Mercifully, the “Ron Paul Revolution” appears to be over.
Did I agree with some of his stances? Yes, I did. I thought we needed to be out of the war business altogether, and that includes the “War on Drugs.” I also have some respect for him as, in sharp contrast to most of the GOP Chickenhawk Caucus, he actually served his country as a Doctor in Vietnam, treating our wounded soldiers.
But that’s about it, as far as any use I had for him. He is an Objectivist, a Randiot of the worst order, and I don’t care to live in the dog-eat-dog world he envisioned. And I was also rather taken aback by this “freedom” lover’s desire to turn women into property, and make it okie-dokey to discriminate against anyone, anytime.
His despicable offspring is still in Government, but at least he’s leaving. And to that, I say: Good Riddance. I never did want to live in 1712, myself.
Rep. Ron Paul, an icon to the libertarian Right and to some on the anti-war Left, gave a farewell address to Congress that expressed his neo-Confederate interpretation of the Constitution and his anti-historical view of the supposedly good old days of laissez-faire capitalism.
In a near-hour-long rambling speech on Nov. 14, Paul also revealed himself to be an opponent of “pure democracy” because government by the people and for the people tends to infringe on the “liberty” of businessmen who, in Paul’s ideal world, should be allowed to do pretty much whatever they want to the less privileged.

|---|

=== AIM OF THE EXERCISE ===
Using the passage on Ron Paul, answer these three questions.
1. Which "war" does the writer expressly include in the "war business"?
2. In which year does the writer say they never wanted to live?
3. On what date did Paul give his near-hour-long speech?

=== RECORD SET ===
|---|

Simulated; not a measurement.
{"formula": "PtSnTe", "space_group": "Pca2_1", "property": "point defect", "of": {"defect": "Br on Te's site"}, "method": {"name": "HSE06 supercell at one k-point, with the atoms held where r²SCAN left them after a search in PBEsol, and corrected for its size", "program": "VASP 6.6.1, with our DFT code for the band gap and the permittivities, and pydefect 0.10.1 for the correction", "known_error": "Twenty donors' levels were 0.13 eV from measured ones on average, but the eight deeper than 0.1 eV were 0.3 off and the worst 1.2; those tests had no host whose gap r²SCAN closes."}, "notes": ["A shallow level's depth isn't the hybrid's own, since the model takes its mass and permittivity from the study in r²SCAN."], "caution": "Some of these results are doubtful; see the notes after them.", "structure": {"cell": {"a": 6.542, "b": 6.567, "c": 6.528}, "sites": [["Pt", "4a", 0.0043, 0.2452, 0], ["Sn", "4a", 0.1286, 0.1189, 0.37], ["Te", "4a", 0.1247, 0.6287, 0.1229]], "relaxed_in": "r²SCAN", "starting_structure": "a calculated one from the Materials Cloud three-dimensional crystals database, as copied in the data set Massive Atomic Diversity"}, "values": {"host_band_gap_eV": 0.17, "stable_charges": [1, 0], "further_charges_may_be_stable": true, "transition_levels": [{"charges": "+1/0", "above_valence_band_eV": 0.17, "below_conduction_band_eV": 0.0, "kind": "shallow donor"}]}, "ground_state": {"method": "r²SCAN", "program": "our DFT code", "energy_above_hull_meV_per_atom": 0, "magnetic_order": "none"}, "notes_on_the_results": {"notes": ["Charges from +1 to −1 were calculated, in a supercell of 48 atoms whose images lie 11.3 Å apart. There, at one mean-value k-point, away from Γ, VASP relaxed ten defect structures with PBEsol, and then, with r²SCAN, the best at each charge that the defect held. A relaxation stops, often at its first step in the second functional, once it is predicted to gain under 4 meV more in the first or 8 meV in the second, and that gain is counted. One that runs out of steps may have up to 50 meV left. The size correction (after Kumagai and Oba) uses a static permittivity of 29 to 30 by axis, from our DFT code's perturbation theory with r²SCAN. That functional gives this crystal a direct gap of only 0.25 eV, so the permittivity is a rough one, from a coarse k-mesh that avoids the points of high symmetry.", "VASP then ran HSE06 on two of the defect's structures and on the perfect cell, with the atoms held. Those are the states that were stable in r²SCAN or might become so, and the hybrid hasn't tested any other charge. The valence-band top is the perfect cell's highest level, moved by r²SCAN's step from its k-point to the true top, and the gap of 0.2 eV is HSE06's by our DFT code. Spin–orbit coupling is left out, and may narrow that gap by up to a few tenths of an eV.", "As the Fermi level rises through the gap, the defect's charge goes from +1 to 0. (+1/0) is shallow: no deeper state of its electron was found, and a hydrogen-like model with a calculated band mass of 0.41 free-electron masses binds it by under 0.01 eV. No negative state was found to be stable in the gap.", "Counting from the valence-band top, the study from r²SCAN's energies, in the same gap, has (+1/0) shallow, under 0.01 eV from the conduction-band bottom by a hydrogen-like model.", "At a charge of +1, it has 3 Pt at 2.79 to 2.84 Å and 1 Sn at 2.90 Å, where Te had 3 Pt at 2.73 to 2.76 Å and 1 Sn at 2.87 Å.", "In HSE06 some of the charge is in a band at a charge of 0, so that state is left out.", "This method can miss carriers that trap themselves on low-spin Co in its oxides, so it may miss one on Pt here, and a shallow level may in truth be deep. At a charge of −1 the extra electrons spread widely from each of the search's usual starting structures that settled in PBEsol, whose conduction band lies too low. So four distorted starting structures were relaxed again at a k-point where that band lies 0.25 eV higher. None gave a settled structure with those electrons localised in the gap. A DX centre isn't ruled out.", "These further numbers aren't settled. A state at a charge of 0 isn't counted, since some of the charge is in a band. If it is counted, then by HSE06's own states, at +1 and 0, (+1/0) lies 0.38 eV inside the conduction band. The energy of so spread an electron depends on the cell. At its one k-point, the perfect crystal's lowest empty level lies 0.63 eV above the conduction-band bottom, and the electron gains up to 0.12 eV by exchange with itself.", "With so narrow a gap in r²SCAN the bands are far from parabolic, so the band mass is rough, and so is a shallow level's depth. Only the nearest neighbours are listed, so longer bonds may be left out.", "Another form of this crystal is 4 meV per atom lower, so this one may be unstable to a distortion that this supercell can't hold.", "The remaining notes are on the crystal's structure and ground state.", "Without spin–orbit coupling, a narrow gap in r²SCAN of a compound of Sb, Te, Hg or Tl can be too wide as well as too narrow."]}, "run_times": {"this_property": ["Our DFT code, r²SCAN single point (12 atoms, 36 k-points): 12 s on 4 vCPUs (AMD EPYC).", "Our DFT code, HSE06 single point with band energies, 3 runs (12 atoms, 54 k-points): from 5.0 min (bands at 6 k-points) to 7.9 min (bands at 9 k-points) on 16 vCPUs (Intel Xeon), summing to 20 min.", "Our DFT code, HSE06 single point (12 atoms, 54 k-points): 2.0 min on 16 vCPUs (Intel Xeon).", "Our DFT code, r²SCAN single point with band energies (12 atoms, 5×5×5 k-mesh, bands at 4 k-points): 37 s on 4 vCPUs (Intel Xeon).", "Our DFT code, r²SCAN DFPT permittivity and Born charges with their ground state (12 atoms, 36 k-points): 6.2 min on 16 vCPUs (Intel Xeon).", "Our DFT code, r²SCAN DFPT Γ-point phonons with their ground state (12 atoms, 36 k-points): 28 min on 16 vCPUs (Intel Xeon).", "pydefect, finite-size charge corrections, 10 runs: 1 to 3 s each on 4 vCPUs, summing to 22 s.", "Its runs, timed or not, include those on the perfect crystal, and the semilocal search for the defect's structures."]}}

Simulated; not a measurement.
{"series": "Grain boundaries in WC (WC type): twins by 180° on planes through [0001]", "what_changes": "twice the plane's angle to (11-20)", "about": "These values are gathered from the members' own records, and the series may have further members that aren't given here. A pair of members is compared in the methods that have both. The methods disagree on it if two put it in opposite orders, each by more than any stated margin, and it's otherwise too close to tell if one is within that margin. Signs are counted likewise. A percentage is null where the mean size is within the margin. Agreement between methods doesn't show that they're right.", "quantities": [{"quantity": "the boundary's energy, in J/m²", "methods_and_checks": ["DFT at 0 K in the DFT code, on the lowest form that a search with potentials found, but for any that was set aside. r²SCAN relaxed it, and PBEsol and RPBE are single points, scaled to their own bulk volumes. The boundary has the crystal's own composition. The parted faces keep the boundary's repeat, with no larger reconstruction, and may keep part of the boundary. Our energies of conducting compounds' boundaries have no lab check, as we found no usable measurement."], "members": [{"member": "13.2°, Σ19 (32-50) twin boundary", "r²SCAN": 3.683, "PBEsol": 3.67, "RPBE": 3.372}, {"member": "21.8°, Σ7 (21-30) twin boundary", "r²SCAN": 3.196, "PBEsol": 3.203, "RPBE": 2.936}, {"member": "32.2°, Σ13 (31-40) twin boundary", "r²SCAN": 3.315, "PBEsol": 3.31, "RPBE": 3.033}, {"member": "38.2°, Σ7 (41-50) twin boundary", "r²SCAN": 3.262, "PBEsol": 3.254, "RPBE": 3.014}], "agreement": {"margin": 0.02, "all methods": {"on_each_member's_sign": {"agree": 4, "disagree": 0}, "on_each_pair's_order": {"agree": 5, "disagree": 0, "too_close_to_tell": 1}}, "PBEsol against r²SCAN": {"on_each_member's_sign": {"agree": 4, "disagree": 0}, "on_each_pair's_order": {"agree": 6, "disagree": 0}, "mean_difference": -0.00475, "mean_absolute_difference_as_percent_of_the_mean_size": 0.2, "mean_absolute_difference_in_changes_between_members_as_percent_of_their_mean_size": 4.2}, "RPBE against r²SCAN": {"on_each_member's_sign": {"agree": 4, "disagree": 0}, "on_each_pair's_order": {"agree": 5, "disagree": 0, "too_close_to_tell": 1}, "mean_difference": -0.275, "mean_absolute_difference_as_percent_of_the_mean_size": 8.2, "mean_absolute_difference_in_changes_between_members_as_percent_of_their_mean_size": 13.9}}}, {"quantity": "the work of separation, in J/m²", "methods_and_checks": ["DFT at 0 K in the DFT code, on the lowest form that a search with potentials found, but for any that was set aside. r²SCAN relaxed it, and PBEsol and RPBE are single points, scaled to their own bulk volumes. The boundary has the crystal's own composition. The parted faces keep the boundary's repeat, with no larger reconstruction, and may keep part of the boundary. Our energies of conducting compounds' boundaries have no lab check, as we found no usable measurement."], "members": [{"member": "13.2°, Σ19 (32-50) twin boundary", "r²SCAN": 4.56, "PBEsol": 4.82, "RPBE": 3.8}, {"member": "21.8°, Σ7 (21-30) twin boundary", "r²SCAN": 5.05, "PBEsol": 5.26, "RPBE": 4.23}, {"member": "32.2°, Σ13 (31-40) twin boundary", "r²SCAN": 4.86, "PBEsol": 5.1, "RPBE": 4.1}, {"member": "38.2°, Σ7 (41-50) twin boundary", "r²SCAN": 4.87, "PBEsol": 5.11, "RPBE": 4.09}], "agreement": {"margin": 0.04, "all methods": {"on_each_member's_sign": {"agree": 4, "disagree": 0}, "on_each_pair's_order": {"agree": 5, "disagree": 0, "too_close_to_tell": 1}}, "PBEsol against r²SCAN": {"on_each_member's_sign": {"agree": 4, "disagree": 0}, "on_each_pair's_order": {"agree": 5, "disagree": 0, "too_close_to_tell": 1}, "mean_difference": 0.238, "mean_absolute_difference_as_percent_of_the_mean_size": 4.9, "mean_absolute_difference_in_changes_between_members_as_percent_of_their_mean_size": 10.1}, "RPBE against r²SCAN": {"on_each_member's_sign": {"agree": 4, "disagree": 0}, "on_each_pair's_order": {"agree": 5, "disagree": 0, "too_close_to_tell": 1}, "mean_difference": -0.78, "mean_absolute_difference_as_percent_of_the_mean_size": 16.1, "mean_absolute_difference_in_changes_between_members_as_percent_of_their_mean_size": 13.5}}}, {"quantity": "the excess volume, in Å³/Å²", "methods_and_checks": ["DFT at 0 K in the DFT code, on the lowest form that a search with potentials found, but for any that was set aside. r²SCAN relaxed it, and PBEsol and RPBE are single points, scaled to their own bulk volumes. The boundary has the crystal's own composition. The parted faces keep the boundary's repeat, with no larger reconstruction, and may keep part of the boundary. Our energies of conducting compounds' boundaries have no lab check, as we found no usable measurement."], "members": [{"member": "13.2°, Σ19 (32-50) twin boundary", "r²SCAN": 0.15}, {"member": "21.8°, Σ7 (21-30) twin boundary", "r²SCAN": 0.12}, {"member": "32.2°, Σ13 (31-40) twin boundary", "r²SCAN": 0.16}, {"member": "38.2°, Σ7 (41-50) twin boundary", "r²SCAN": 0.19}]}]}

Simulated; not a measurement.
{"formula": "LaMgIrSi2", "space_group": "I-4m2", "property": "optical response and colour of a metal", "method": {"name": "r²SCAN", "program": "dft", "known_error": "In our tests on 21 metals, its reflectance near 633 nm missed the measured one by 4 percentage points in the median, but by 19 to 28 in copper, TiN and AuAl₂, and in an earlier test by 38 in VN."}, "notes": ["The spectrum is that of independent particles, without local fields or spin–orbit coupling. The free electrons' damping isn't calculated, but taken as 0.1 eV. The transitions between bands are smeared by 0.1 eV, and their lifetimes, which would smooth peaks and dips, are left out.", "A reflectance is a flat surface's at normal incidence, and the colour is that of its mirror reflection in daylight. They and ε are means over polarisations. The film is free-standing and has that mean ε, and the sunlight is AM1.5G. The sphere is far smaller than the wavelength, and a value for a range is a mean over photon energy. The dip is the lowest clear local minimum from 390 to 750 nm, and its place is only rough.", "r²SCAN misplaces the f levels of La, so the transitions from or to them are unreliable.", "The lowest plasmon is taken as the first energy at which ε₁ rises through zero with an ε₂ under 2, or under 5 if that zero is sharp. The strongest peak of energy loss can lie far higher. Over 8 eV ε₁ often grazes zero, so the plasmon can be many eV wide, and another zero could have counted. Its energy hasn't been tested against measurement."], "caution": "The crystal's structure or ground state is in some doubt; see the notes after the results.", "structure": {"cell": {"a": 4.158, "c": 10.799}, "sites": [["La", "2a", 0, 0, 0], ["Mg", "2c", 0, 0.5, 0.25], ["Ir", "2d", 0, 0.5, 0.75], ["Si", "4e", 0, 0, 0.3858]], "relaxed_in": "r²SCAN", "starting_structure": "a calculated one from the Open Quantum Materials Database"}, "values": {"unscreened_plasma_energy_of_free_electrons_eV": 3.29, "least_unscreened_plasma_energy_over_polarisations_eV": 3.21, "polarisation_of_plasmon_and_onset": "none, as they are those of the mean ε", "lowest_plasmon_eV": 15.36, "interband_onset_eV": null, "reflectance_percent": {"450 nm": 42, "550 nm": 48, "633 nm": 46, "650 nm": 45}, "permittivity_at_633_nm": {"ε1": 5.3, "ε2": 16}, "dip_in_reflectance": {"wavelength_nm": 460, "reflectance_percent": 41}, "interband_ε2": {"0.5 eV": 44, "0.75 eV": 43, "1 eV": 32, "1.25 eV": 22, "1.5 eV": 18, "2 eV": 17, "3 eV": 13, "5 eV": 9.3}, "colour_CIELAB": {"L*": 74, "a*": -2, "b*": 5, "C*": 5}, "sunlight_absorbed_by_an_opaque_piece_percent": 48, "daylight_through_a_10_nm_film_percent": 28, "width_of_hyperbolic_range_eV": 0.0, "absorption_of_a_small_sphere_in_water_um2_per_um3": {"400 to 700 nm": 16, "700 to 1350 nm": 6.8}, "mean_interband_ε2_from_800_to_2500_nm": 32}, "ground_state": {"method": "r²SCAN", "program": "dft", "energy_above_hull_meV_per_atom": 81, "magnetic_order": "none"}, "notes_on_the_results": {"notes": ["The free electrons' plasma energy is 3.29 eV (3.2 across c and 3.5 along c). The mean ε₁ first rises through zero at 0.44 eV, but with an ε₂ of 52 that is too damped to count as a plasmon. The lowest zero that is sharp, or has little loss, is the plasmon at 15.36 eV.", "Up to 8 eV, the mean ε₂ of the transitions between bands has local peaks of 44 at 0.6 eV and 13 at 5.4 eV. It is already over 1 at 0.3 eV, the lowest energy that is looked at, so no onset is given. A clear window, in which it stays under 1 just above the plasmon, is looked for only where the plasmon lies under 5 eV.", "At 633 nm, depending on the polarisation, it reflects 44% across c and 50% along c, a contrast of 7 points by the unrounded values.", "The absorption of a small sphere of it in water has no strong, clear peak between 0.5 and 5 eV, but rises to 39 μm² per μm³ by 5 eV. The sphere's plasmon needs ε₁ near −3.5 and a small ε₂.", "From 1.15 eV to 1.46 eV, ε₁ is negative for one polarisation and positive for another, and that is the widest of several such stretches. But to count as hyperbolic it has to be larger in size than ε₂ in both, and no such range is 0.05 eV wide. Within that stretch it comes nearest at 1.24 eV, where ε is −4.3 + 23i across c and 2.7 + 23i along c.", "The remaining notes are on the crystal's structure and ground state.", "Another structure of this formula, one from our own calculations in space group P4/nmm, lies 73 meV per atom below the crystal."]}, "run_times": {"this_property": ["r²SCAN single point with independent-particle optics (5 atoms, 800 k-points, 400-point k-mesh for the optics, 69 bands, k·p interpolation between the k-points): 42 s on 4 vCPUs (AMD EPYC)."]}}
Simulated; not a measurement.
{"formula": "La2Ag3AuAl4", "space_group": "P-4m2", "property": "relaxed structure and formation energy", "method": {"name": "r²SCAN", "program": "dft", "known_error": "On alloys and other crystals with few anions or none in our tests, it missed measured formation enthalpies by 0.05 eV per atom and volumes by 1.5% on average. Its competing phases and elements may have used any of our builds. Put on one zero, their energies agreed within 0.13 meV per atom in nine of ten, but about one magnetic run in fifty ended in another state."}, "notes": ["A learned potential took the relaxation's first steps, and DFT finished it. No distortion of lower symmetry was looked for, except any that an order of spins or orbitals brings, so the crystal may be unstable against one.", "The values with spin–orbit coupling rest on a further run, with no atom moved. All the others leave it out.", "The hull is built from a list of measured and predicted phases of these elements, in the same method. Most of those were relaxed by a learned potential and then loosely by DFT, which in a few left the potential's cell as it was.", "In our tests the cohesive energies of 22 transition metals missed by 0.4 eV per atom on average, and a compound carries its elements' errors in proportion.", "The states at the Fermi level are averaged over about 0.1 eV.", "A label such as Ag1 counts that element's sites, in the structure's order.", "The formation energy is relative to double hcp La, fcc Ag, fcc Au and fcc Al.", "Our list of phases has no other structure of this formula, so none was compared."], "structure": {"cell": {"a": 4.449, "c": 10.713}, "sites": [["La", "2g", 0, 0.5, 0.2491], ["Ag", "1a", 0, 0, 0], ["Ag", "2g", 0, 0.5, 0.6307], ["Au", "1b", 0.5, 0.5, 0], ["Al", "1c", 0.5, 0.5, 0.5], ["Al", "1d", 0, 0, 0.5], ["Al", "2g", 0, 0.5, 0.8715]], "relaxed_in": "r²SCAN", "before_relaxation": {"source": "a calculated one from the Alexandria database", "space_group": "P-4m2", "cell": {"a": 4.474, "c": 10.732}, "sites": [["La", "2g", 0, 0.5, 0.2474], ["Ag", "1a", 0, 0, 0], ["Ag", "2g", 0, 0.5, 0.6308], ["Au", "1b", 0.5, 0.5, 0], ["Al", "1c", 0.5, 0.5, 0.5], ["Al", "1d", 0, 0, 0.5], ["Al", "2g", 0, 0.5, 0.8702]]}}, "values": {"formation_energy_eV_per_atom": -0.48, "energy_above_hull_meV_per_atom": 44, "cohesive_energy_eV_per_atom": 3.91, "band_gap_eV": 0.0, "states_at_fermi_level_per_eV_per_atom": 0.6, "unenhanced_sommerfeld_coefficient_mJ_per_K2_per_mol_of_atoms": 1.41, "density_g_per_cm3": 7.1, "volume_Å3_per_atom": 21.21, "magnetic_order": "none", "formation_energy_with_spin_orbit_eV_per_atom": -0.49, "band_gap_with_spin_orbit_eV": 0.0, "states_at_fermi_level_with_spin_orbit_per_eV_per_atom": 0.59, "dimensions_of_bonding": 3, "is_polar": false, "nearest_neighbours_Å": {"Ag–Al": 2.58, "Au–Al": 2.62, "La–Ag": 3.4}, "neighbours": {"La": "6 Ag (4 at 3.40 and 2 at 3.47 Å), 8 Al (4 at 3.40 and 4 at 3.49 Å) and 2 Au at 3.47 Å", "Ag1": "4 Al at 2.62 Å, 4 Au at 3.15 Å and 4 La at 3.47 Å [distorted cuboctahedron]", "Ag2": "5 Al (1 at 2.58 and 4 at 2.63 Å) and 4 La at 3.40 Å", "Au": "4 Al at 2.62 Å, 4 Ag at 3.15 Å and 4 La at 3.47 Å [distorted cuboctahedron]", "Al1 and Al2": "4 Ag at 2.63 Å, 4 Al at 3.15 Å and 4 La at 3.49 Å", "Al3": "3 Ag (1 at 2.58 and 2 at 2.62 Å), 2 Au at 2.62 Å and 4 La at 3.40 Å"}, "lowest_mixture_of_other_formulas": [{"formula": "La2AgAu2Al5", "space_group": "Ibam", "share_of_atoms": 0.5, "formation_energy_eV_per_atom": -0.685, "structure_is_from": "our own calculations"}, {"formula": "La2Ag5Al5", "space_group": "Pmmm", "share_of_atoms": 0.31, "formation_energy_eV_per_atom": -0.394, "structure_is_from": "Alexandria"}, {"formula": "La14Ag51", "space_group": "P-6", "share_of_atoms": 0.128, "formation_energy_eV_per_atom": -0.253, "structure_is_from": "the Materials Project"}, {"formula": "LaAgAl", "space_group": "Imm2", "share_of_atoms": 0.063, "formation_energy_eV_per_atom": -0.439, "structure_is_by_analogy": true}], "energy_above_that_mixture_meV_per_atom": 44}, "notes_on_the_results": {"notes": ["No lower state came from starting with parallel or opposed spins."]}, "run_times": {"relaxation_and_ground_state": ["The learned potential PET-MAD, first guess at the structure, which DFT may not use (10 atoms): 17 s on 4 vCPUs (AMD EPYC).", "r²SCAN single point, 9 runs: from 13 s (10 atoms, 75 k-points, spin-polarised) to 46 s (20 atoms, 72 k-points, spin-polarised, light settings) on 4 vCPUs (AMD EPYC), summing to 4.0 min.", "r²SCAN single point, 2 runs (20 atoms, 72 k-points, spin-polarised, light settings): 19 to 22 s each on 16 vCPUs (AMD EPYC).", "r²SCAN relaxation (10 atoms, 196 k-points, 5 steps): 13 s on 16 vCPUs (AMD EPYC).", "r²SCAN single point with band energies (10 atoms, 200 k-points, bands at 121 k-points): 13 s on 16 vCPUs (AMD EPYC).", "r²SCAN single point with density of states (10 atoms, 147 k-points, 1,176-point k-mesh for the density of states): 12 s on 16 vCPUs (AMD EPYC).", "r²SCAN+SOC single point with density of states (10 atoms, 147 k-points, 1,176-point k-mesh for the density of states): 36 s on 16 vCPUs (AMD EPYC).", "Together these used 48 vCPU-minutes."]}}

|---|

=== OUTPUT OF THE EXERCISE ===
1. The writer expressly includes the "War on Drugs."
2. The writer never wanted to live in 1712.
3. Paul gave the speech on Nov. 14.